- To do
Would you output the entries below only from the line containing "Mo 0 7.711 7.232" through the line containing "Mo 6.523 5.272 7.417", exactly as they stand and with both ends included?

- Dataset items
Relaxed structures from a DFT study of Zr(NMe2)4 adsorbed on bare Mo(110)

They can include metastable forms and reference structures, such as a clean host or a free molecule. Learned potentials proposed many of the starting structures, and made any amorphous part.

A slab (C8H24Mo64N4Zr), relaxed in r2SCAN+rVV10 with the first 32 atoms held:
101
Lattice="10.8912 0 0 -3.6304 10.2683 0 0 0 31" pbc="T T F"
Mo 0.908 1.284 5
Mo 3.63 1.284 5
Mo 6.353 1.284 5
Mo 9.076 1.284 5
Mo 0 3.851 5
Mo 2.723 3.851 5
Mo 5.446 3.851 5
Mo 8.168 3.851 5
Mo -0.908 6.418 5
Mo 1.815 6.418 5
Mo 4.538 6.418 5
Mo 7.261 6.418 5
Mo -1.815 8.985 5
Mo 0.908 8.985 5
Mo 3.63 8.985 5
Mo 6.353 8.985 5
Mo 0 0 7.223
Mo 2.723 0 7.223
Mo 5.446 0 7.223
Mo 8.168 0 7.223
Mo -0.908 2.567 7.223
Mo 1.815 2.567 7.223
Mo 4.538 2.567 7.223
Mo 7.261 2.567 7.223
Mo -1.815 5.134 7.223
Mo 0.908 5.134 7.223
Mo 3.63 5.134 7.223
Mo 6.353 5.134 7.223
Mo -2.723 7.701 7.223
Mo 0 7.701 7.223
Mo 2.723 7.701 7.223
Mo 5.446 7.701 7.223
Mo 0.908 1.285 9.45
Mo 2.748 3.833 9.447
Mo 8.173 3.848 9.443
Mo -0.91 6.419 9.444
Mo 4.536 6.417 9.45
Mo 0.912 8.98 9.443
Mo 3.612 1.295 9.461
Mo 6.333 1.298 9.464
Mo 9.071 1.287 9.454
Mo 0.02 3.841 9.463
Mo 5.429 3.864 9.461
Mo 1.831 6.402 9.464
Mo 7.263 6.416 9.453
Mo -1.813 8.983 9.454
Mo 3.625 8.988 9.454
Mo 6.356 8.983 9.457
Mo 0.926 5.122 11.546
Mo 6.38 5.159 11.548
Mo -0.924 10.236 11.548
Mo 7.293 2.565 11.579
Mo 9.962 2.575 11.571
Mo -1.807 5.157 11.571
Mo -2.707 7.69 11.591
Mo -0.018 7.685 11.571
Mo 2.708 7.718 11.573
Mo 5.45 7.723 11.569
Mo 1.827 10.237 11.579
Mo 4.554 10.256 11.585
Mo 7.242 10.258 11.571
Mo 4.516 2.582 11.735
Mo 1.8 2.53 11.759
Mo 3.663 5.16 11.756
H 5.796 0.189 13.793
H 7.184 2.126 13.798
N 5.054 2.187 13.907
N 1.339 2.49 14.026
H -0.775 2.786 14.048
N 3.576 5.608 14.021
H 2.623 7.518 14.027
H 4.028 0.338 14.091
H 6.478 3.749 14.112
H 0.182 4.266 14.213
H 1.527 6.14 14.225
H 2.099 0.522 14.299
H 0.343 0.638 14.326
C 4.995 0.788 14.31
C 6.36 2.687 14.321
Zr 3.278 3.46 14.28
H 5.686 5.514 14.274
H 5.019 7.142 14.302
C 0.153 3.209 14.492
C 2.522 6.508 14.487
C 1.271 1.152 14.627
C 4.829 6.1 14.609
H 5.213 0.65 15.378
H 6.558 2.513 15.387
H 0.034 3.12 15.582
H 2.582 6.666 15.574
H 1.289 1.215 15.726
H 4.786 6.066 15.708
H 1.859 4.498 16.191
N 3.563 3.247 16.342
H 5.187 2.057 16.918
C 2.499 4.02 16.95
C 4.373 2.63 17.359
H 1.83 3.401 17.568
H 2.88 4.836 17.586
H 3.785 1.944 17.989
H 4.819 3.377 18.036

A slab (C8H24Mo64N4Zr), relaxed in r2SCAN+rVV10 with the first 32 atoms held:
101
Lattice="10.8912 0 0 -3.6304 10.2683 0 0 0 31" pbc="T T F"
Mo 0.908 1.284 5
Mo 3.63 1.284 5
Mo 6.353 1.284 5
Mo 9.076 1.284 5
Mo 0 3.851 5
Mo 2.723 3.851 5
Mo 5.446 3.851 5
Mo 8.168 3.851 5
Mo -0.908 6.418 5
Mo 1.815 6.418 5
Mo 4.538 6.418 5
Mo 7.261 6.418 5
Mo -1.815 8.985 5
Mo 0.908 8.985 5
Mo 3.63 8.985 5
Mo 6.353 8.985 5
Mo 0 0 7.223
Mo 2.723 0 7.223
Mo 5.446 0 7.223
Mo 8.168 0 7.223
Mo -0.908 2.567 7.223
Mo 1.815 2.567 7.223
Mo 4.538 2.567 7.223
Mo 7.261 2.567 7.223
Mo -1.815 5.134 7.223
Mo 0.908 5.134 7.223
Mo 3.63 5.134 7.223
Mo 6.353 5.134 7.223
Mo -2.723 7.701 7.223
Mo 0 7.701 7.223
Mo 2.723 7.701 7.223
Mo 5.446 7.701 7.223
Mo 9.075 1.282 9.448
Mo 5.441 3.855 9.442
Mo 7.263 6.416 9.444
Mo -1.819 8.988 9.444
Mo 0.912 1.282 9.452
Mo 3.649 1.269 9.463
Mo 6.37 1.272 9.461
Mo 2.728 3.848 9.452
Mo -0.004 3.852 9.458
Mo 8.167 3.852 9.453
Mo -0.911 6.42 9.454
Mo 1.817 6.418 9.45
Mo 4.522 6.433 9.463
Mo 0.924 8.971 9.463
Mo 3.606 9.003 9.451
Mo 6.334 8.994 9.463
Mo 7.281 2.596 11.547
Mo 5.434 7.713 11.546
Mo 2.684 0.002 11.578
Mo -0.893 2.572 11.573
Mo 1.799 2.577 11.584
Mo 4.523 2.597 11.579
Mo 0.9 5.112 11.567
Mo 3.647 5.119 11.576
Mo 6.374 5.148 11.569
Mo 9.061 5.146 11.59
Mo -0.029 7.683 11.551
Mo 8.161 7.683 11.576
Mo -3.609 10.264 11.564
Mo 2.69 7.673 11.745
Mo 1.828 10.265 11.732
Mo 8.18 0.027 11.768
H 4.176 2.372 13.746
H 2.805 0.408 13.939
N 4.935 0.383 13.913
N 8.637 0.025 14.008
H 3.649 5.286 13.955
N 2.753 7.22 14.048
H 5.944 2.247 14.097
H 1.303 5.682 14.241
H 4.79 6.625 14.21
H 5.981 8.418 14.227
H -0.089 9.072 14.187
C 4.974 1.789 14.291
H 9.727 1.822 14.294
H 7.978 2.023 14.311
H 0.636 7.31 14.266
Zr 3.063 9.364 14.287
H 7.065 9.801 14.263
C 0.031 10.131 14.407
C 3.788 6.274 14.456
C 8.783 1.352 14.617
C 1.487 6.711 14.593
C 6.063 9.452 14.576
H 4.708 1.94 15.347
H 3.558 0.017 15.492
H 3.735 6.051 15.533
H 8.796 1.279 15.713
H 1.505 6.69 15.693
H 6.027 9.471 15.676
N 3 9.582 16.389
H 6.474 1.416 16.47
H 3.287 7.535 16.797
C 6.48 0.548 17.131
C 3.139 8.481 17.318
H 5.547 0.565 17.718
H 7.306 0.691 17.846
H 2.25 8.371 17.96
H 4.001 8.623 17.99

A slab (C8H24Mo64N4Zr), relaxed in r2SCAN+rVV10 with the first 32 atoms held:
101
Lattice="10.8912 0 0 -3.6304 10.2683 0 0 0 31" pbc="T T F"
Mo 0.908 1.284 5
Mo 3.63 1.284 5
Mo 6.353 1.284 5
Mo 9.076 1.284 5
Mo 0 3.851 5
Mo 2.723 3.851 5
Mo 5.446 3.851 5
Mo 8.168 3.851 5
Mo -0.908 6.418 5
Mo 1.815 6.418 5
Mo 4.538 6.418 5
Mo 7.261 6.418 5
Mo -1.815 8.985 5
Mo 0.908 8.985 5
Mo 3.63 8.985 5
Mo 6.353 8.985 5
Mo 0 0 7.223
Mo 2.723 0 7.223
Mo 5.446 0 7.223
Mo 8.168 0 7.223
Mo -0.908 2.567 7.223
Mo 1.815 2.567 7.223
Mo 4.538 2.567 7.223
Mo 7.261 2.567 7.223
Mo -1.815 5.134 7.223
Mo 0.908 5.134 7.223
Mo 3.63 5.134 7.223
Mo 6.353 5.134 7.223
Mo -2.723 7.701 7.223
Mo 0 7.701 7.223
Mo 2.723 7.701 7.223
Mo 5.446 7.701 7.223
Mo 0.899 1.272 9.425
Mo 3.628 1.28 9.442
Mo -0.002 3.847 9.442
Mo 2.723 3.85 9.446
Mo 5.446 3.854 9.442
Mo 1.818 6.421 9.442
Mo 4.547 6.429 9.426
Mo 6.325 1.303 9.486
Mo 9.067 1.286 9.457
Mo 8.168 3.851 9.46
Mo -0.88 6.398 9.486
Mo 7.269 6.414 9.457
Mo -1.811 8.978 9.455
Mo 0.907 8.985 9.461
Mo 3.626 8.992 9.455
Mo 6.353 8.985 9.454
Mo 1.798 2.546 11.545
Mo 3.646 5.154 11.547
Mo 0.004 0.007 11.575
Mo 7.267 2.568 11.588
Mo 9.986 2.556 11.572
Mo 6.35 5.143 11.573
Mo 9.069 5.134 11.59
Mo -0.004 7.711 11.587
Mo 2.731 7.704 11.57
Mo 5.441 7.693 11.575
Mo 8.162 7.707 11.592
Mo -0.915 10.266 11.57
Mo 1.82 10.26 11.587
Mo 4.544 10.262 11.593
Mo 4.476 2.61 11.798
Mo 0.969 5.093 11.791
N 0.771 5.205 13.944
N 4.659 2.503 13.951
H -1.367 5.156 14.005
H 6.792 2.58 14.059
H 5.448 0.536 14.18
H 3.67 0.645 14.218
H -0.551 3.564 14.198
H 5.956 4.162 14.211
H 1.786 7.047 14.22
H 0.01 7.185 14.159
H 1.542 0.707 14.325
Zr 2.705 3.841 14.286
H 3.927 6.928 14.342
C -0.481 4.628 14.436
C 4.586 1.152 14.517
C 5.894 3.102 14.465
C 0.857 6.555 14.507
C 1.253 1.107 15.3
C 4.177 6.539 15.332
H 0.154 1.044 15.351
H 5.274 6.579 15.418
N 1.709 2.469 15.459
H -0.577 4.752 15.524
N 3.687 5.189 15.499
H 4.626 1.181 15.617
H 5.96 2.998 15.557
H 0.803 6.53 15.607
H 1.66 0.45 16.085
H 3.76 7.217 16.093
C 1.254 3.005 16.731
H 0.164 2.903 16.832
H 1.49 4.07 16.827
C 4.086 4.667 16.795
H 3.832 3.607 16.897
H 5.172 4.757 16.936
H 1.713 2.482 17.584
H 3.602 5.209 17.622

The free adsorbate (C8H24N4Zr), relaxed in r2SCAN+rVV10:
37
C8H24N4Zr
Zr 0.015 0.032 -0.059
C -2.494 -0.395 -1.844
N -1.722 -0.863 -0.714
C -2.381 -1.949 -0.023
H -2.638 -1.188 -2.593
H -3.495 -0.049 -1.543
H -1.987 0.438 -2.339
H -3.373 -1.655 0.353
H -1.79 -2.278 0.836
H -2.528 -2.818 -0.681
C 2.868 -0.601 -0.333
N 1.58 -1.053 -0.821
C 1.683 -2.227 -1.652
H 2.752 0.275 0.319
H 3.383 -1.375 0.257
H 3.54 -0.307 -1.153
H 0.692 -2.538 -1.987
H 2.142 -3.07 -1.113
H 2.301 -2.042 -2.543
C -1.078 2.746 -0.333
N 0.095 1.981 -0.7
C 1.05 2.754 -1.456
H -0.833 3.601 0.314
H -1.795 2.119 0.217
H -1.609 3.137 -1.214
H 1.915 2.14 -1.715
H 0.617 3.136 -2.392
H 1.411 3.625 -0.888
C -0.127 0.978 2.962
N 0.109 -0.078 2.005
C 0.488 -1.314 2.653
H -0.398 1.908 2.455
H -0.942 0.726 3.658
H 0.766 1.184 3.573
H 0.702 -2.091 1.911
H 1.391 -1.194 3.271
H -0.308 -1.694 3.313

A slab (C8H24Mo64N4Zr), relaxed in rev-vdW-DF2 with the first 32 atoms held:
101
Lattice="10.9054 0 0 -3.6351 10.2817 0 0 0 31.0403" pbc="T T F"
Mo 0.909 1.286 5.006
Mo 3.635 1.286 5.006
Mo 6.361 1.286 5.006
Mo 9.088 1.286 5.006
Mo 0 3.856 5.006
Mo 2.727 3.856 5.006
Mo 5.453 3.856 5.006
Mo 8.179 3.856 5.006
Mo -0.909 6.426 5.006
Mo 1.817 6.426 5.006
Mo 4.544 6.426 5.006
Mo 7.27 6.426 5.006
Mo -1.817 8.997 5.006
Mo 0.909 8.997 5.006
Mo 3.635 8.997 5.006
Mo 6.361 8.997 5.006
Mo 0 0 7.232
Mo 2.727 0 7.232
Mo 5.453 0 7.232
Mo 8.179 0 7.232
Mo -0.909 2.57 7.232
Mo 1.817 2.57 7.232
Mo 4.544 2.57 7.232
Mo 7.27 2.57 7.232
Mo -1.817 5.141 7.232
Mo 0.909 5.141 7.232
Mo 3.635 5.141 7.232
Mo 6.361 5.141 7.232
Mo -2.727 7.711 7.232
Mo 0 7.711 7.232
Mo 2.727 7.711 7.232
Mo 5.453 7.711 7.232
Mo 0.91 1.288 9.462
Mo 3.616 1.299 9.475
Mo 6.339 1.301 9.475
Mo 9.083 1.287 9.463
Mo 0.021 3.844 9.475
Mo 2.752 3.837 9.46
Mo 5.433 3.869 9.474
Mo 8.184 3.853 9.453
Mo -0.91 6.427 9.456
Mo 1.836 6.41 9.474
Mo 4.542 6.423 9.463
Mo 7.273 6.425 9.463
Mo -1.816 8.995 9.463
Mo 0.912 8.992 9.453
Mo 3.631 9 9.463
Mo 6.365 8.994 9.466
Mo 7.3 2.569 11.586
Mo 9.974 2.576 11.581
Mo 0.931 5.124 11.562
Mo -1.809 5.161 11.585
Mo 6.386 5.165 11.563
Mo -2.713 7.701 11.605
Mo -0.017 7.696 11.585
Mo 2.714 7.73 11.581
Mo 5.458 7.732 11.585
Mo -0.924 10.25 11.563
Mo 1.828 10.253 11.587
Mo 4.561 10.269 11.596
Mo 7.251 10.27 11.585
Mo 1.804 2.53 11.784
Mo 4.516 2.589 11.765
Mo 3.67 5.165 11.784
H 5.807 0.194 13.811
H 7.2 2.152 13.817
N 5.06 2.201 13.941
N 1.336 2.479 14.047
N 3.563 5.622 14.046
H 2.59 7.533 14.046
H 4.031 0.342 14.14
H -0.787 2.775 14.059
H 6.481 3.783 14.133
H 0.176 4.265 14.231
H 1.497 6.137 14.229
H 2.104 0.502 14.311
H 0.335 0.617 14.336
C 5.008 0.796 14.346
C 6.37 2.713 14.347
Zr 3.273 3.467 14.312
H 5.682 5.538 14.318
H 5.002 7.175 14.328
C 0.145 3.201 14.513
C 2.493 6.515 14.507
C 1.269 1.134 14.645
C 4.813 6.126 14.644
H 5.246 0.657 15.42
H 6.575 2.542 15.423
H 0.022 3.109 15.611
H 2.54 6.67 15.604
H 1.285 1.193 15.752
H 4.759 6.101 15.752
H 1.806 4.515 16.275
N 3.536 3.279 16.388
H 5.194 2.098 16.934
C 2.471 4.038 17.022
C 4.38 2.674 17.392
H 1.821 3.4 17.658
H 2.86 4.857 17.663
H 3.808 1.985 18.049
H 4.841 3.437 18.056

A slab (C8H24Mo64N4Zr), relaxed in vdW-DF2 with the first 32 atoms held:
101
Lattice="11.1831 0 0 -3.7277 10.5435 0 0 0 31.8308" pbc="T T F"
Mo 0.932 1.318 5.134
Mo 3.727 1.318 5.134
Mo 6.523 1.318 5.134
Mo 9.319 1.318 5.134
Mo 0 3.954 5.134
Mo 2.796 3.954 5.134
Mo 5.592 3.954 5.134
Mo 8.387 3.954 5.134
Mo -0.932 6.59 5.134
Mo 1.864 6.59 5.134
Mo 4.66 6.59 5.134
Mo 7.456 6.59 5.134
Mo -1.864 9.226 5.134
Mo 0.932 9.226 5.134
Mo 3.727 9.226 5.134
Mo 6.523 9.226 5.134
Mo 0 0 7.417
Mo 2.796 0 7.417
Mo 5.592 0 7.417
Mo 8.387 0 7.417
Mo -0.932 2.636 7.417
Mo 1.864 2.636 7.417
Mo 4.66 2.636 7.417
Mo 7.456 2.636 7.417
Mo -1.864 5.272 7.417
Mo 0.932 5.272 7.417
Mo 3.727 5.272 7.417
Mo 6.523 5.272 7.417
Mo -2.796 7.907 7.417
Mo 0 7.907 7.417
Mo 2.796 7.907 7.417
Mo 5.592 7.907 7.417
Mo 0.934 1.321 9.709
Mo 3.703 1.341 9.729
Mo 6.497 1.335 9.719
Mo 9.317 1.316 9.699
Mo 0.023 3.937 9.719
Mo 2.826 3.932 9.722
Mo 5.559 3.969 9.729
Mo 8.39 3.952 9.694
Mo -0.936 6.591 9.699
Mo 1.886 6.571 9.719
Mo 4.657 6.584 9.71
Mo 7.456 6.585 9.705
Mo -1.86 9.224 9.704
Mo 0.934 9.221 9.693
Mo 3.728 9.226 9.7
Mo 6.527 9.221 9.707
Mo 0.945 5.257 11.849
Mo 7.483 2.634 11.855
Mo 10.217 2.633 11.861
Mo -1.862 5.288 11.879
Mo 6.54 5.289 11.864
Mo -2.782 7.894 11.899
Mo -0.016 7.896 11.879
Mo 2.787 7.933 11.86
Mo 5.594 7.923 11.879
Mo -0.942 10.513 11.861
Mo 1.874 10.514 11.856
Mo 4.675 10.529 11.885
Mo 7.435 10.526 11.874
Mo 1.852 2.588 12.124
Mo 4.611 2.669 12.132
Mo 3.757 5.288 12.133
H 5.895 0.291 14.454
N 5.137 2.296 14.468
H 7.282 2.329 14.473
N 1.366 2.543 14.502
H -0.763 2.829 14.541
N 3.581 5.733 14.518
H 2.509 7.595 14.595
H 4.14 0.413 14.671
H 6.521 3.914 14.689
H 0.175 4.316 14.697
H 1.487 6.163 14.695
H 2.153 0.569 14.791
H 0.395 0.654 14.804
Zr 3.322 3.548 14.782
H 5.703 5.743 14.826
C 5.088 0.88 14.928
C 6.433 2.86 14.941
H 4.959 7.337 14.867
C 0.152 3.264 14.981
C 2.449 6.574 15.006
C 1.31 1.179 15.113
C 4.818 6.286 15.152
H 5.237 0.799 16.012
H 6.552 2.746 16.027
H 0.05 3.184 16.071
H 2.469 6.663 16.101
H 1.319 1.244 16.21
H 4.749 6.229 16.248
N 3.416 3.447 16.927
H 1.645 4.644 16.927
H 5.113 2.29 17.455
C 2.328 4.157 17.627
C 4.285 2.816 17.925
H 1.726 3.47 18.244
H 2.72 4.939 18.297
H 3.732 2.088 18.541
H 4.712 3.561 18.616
* * *
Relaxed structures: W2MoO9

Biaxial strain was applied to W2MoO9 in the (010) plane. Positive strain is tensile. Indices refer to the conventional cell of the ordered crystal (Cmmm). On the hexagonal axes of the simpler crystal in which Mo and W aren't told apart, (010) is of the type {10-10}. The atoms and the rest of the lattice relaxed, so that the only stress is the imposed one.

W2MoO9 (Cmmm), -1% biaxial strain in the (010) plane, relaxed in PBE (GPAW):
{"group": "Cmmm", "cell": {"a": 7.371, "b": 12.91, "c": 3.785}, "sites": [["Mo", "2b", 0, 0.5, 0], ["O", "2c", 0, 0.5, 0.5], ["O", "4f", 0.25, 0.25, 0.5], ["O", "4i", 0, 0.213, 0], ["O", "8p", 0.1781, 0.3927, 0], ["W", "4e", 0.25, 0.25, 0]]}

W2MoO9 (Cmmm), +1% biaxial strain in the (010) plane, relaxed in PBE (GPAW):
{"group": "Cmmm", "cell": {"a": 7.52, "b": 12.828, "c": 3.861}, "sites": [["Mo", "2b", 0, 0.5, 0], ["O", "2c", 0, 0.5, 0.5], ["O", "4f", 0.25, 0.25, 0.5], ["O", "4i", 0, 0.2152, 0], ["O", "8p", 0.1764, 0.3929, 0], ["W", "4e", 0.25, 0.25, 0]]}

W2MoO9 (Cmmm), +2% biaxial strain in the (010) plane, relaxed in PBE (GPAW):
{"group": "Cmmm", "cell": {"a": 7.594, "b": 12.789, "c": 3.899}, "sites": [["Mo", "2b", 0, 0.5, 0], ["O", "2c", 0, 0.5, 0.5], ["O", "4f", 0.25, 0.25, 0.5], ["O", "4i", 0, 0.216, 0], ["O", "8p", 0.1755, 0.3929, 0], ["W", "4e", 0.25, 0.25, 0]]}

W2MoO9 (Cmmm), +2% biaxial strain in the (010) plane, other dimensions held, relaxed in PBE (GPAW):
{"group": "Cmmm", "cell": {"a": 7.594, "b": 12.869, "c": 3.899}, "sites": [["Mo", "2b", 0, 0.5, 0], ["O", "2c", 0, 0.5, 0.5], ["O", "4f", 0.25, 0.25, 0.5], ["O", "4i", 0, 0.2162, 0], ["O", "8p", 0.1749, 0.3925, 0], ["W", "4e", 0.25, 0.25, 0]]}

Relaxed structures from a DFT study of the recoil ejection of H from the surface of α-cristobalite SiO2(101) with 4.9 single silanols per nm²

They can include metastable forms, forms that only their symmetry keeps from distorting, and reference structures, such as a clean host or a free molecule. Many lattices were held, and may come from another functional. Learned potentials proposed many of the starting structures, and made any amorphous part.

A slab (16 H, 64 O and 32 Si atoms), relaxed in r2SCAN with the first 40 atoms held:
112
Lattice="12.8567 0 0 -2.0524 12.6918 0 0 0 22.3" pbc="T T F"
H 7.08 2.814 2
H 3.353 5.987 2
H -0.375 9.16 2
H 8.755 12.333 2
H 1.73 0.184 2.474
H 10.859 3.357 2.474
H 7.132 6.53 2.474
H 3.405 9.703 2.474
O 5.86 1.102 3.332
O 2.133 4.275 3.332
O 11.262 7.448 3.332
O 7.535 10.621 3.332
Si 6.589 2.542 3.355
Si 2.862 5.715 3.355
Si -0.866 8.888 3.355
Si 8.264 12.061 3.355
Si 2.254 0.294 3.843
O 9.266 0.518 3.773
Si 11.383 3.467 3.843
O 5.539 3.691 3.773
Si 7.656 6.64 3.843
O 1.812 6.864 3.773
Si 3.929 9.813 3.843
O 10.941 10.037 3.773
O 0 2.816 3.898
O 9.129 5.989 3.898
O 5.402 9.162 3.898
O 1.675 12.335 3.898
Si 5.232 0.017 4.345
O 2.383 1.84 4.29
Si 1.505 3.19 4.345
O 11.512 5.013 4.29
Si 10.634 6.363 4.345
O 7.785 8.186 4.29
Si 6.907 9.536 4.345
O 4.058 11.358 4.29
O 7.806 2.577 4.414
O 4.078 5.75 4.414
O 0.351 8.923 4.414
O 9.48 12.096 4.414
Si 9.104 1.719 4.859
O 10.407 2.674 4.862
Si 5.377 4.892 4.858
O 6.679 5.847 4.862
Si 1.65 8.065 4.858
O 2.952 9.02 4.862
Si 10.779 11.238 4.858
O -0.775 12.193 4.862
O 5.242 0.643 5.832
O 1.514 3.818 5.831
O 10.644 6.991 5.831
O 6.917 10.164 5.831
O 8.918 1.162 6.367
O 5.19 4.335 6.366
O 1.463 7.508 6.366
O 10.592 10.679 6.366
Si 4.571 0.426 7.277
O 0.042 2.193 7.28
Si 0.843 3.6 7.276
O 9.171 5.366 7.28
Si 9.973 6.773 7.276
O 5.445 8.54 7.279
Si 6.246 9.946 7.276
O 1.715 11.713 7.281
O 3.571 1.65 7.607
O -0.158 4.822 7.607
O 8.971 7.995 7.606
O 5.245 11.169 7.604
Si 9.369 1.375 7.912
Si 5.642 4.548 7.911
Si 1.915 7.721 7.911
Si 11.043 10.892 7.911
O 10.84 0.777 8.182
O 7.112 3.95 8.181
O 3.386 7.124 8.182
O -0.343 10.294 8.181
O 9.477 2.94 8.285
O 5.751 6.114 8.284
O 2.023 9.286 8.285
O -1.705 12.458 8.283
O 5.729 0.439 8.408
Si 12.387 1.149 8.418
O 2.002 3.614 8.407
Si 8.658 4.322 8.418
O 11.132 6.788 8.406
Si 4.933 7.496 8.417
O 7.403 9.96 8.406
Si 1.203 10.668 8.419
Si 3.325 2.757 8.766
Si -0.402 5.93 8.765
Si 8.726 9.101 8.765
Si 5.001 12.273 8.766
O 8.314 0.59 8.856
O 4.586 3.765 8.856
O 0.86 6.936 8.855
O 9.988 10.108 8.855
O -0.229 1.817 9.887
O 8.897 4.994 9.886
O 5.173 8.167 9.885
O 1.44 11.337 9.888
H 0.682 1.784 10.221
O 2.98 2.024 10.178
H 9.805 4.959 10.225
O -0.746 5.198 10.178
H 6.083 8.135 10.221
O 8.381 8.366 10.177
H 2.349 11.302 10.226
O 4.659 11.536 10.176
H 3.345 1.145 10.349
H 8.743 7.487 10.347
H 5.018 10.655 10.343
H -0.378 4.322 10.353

- Problem solution
Mo 0 7.711 7.232
Mo 2.727 7.711 7.232
Mo 5.453 7.711 7.232
Mo 0.91 1.288 9.462
Mo 3.616 1.299 9.475
Mo 6.339 1.301 9.475
Mo 9.083 1.287 9.463
Mo 0.021 3.844 9.475
Mo 2.752 3.837 9.46
Mo 5.433 3.869 9.474
Mo 8.184 3.853 9.453
Mo -0.91 6.427 9.456
Mo 1.836 6.41 9.474
Mo 4.542 6.423 9.463
Mo 7.273 6.425 9.463
Mo -1.816 8.995 9.463
Mo 0.912 8.992 9.453
Mo 3.631 9 9.463
Mo 6.365 8.994 9.466
Mo 7.3 2.569 11.586
Mo 9.974 2.576 11.581
Mo 0.931 5.124 11.562
Mo -1.809 5.161 11.585
Mo 6.386 5.165 11.563
Mo -2.713 7.701 11.605
Mo -0.017 7.696 11.585
Mo 2.714 7.73 11.581
Mo 5.458 7.732 11.585
Mo -0.924 10.25 11.563
Mo 1.828 10.253 11.587
Mo 4.561 10.269 11.596
Mo 7.251 10.27 11.585
Mo 1.804 2.53 11.784
Mo 4.516 2.589 11.765
Mo 3.67 5.165 11.784
H 5.807 0.194 13.811
H 7.2 2.152 13.817
N 5.06 2.201 13.941
N 1.336 2.479 14.047
N 3.563 5.622 14.046
H 2.59 7.533 14.046
H 4.031 0.342 14.14
H -0.787 2.775 14.059
H 6.481 3.783 14.133
H 0.176 4.265 14.231
H 1.497 6.137 14.229
H 2.104 0.502 14.311
H 0.335 0.617 14.336
C 5.008 0.796 14.346
C 6.37 2.713 14.347
Zr 3.273 3.467 14.312
H 5.682 5.538 14.318
H 5.002 7.175 14.328
C 0.145 3.201 14.513
C 2.493 6.515 14.507
C 1.269 1.134 14.645
C 4.813 6.126 14.644
H 5.246 0.657 15.42
H 6.575 2.542 15.423
H 0.022 3.109 15.611
H 2.54 6.67 15.604
H 1.285 1.193 15.752
H 4.759 6.101 15.752
H 1.806 4.515 16.275
N 3.536 3.279 16.388
H 5.194 2.098 16.934
C 2.471 4.038 17.022
C 4.38 2.674 17.392
H 1.821 3.4 17.658
H 2.86 4.857 17.663
H 3.808 1.985 18.049
H 4.841 3.437 18.056

A slab (C8H24Mo64N4Zr), relaxed in vdW-DF2 with the first 32 atoms held:
101
Lattice="11.1831 0 0 -3.7277 10.5435 0 0 0 31.8308" pbc="T T F"
Mo 0.932 1.318 5.134
Mo 3.727 1.318 5.134
Mo 6.523 1.318 5.134
Mo 9.319 1.318 5.134
Mo 0 3.954 5.134
Mo 2.796 3.954 5.134
Mo 5.592 3.954 5.134
Mo 8.387 3.954 5.134
Mo -0.932 6.59 5.134
Mo 1.864 6.59 5.134
Mo 4.66 6.59 5.134
Mo 7.456 6.59 5.134
Mo -1.864 9.226 5.134
Mo 0.932 9.226 5.134
Mo 3.727 9.226 5.134
Mo 6.523 9.226 5.134
Mo 0 0 7.417
Mo 2.796 0 7.417
Mo 5.592 0 7.417
Mo 8.387 0 7.417
Mo -0.932 2.636 7.417
Mo 1.864 2.636 7.417
Mo 4.66 2.636 7.417
Mo 7.456 2.636 7.417
Mo -1.864 5.272 7.417
Mo 0.932 5.272 7.417
Mo 3.727 5.272 7.417
Mo 6.523 5.272 7.417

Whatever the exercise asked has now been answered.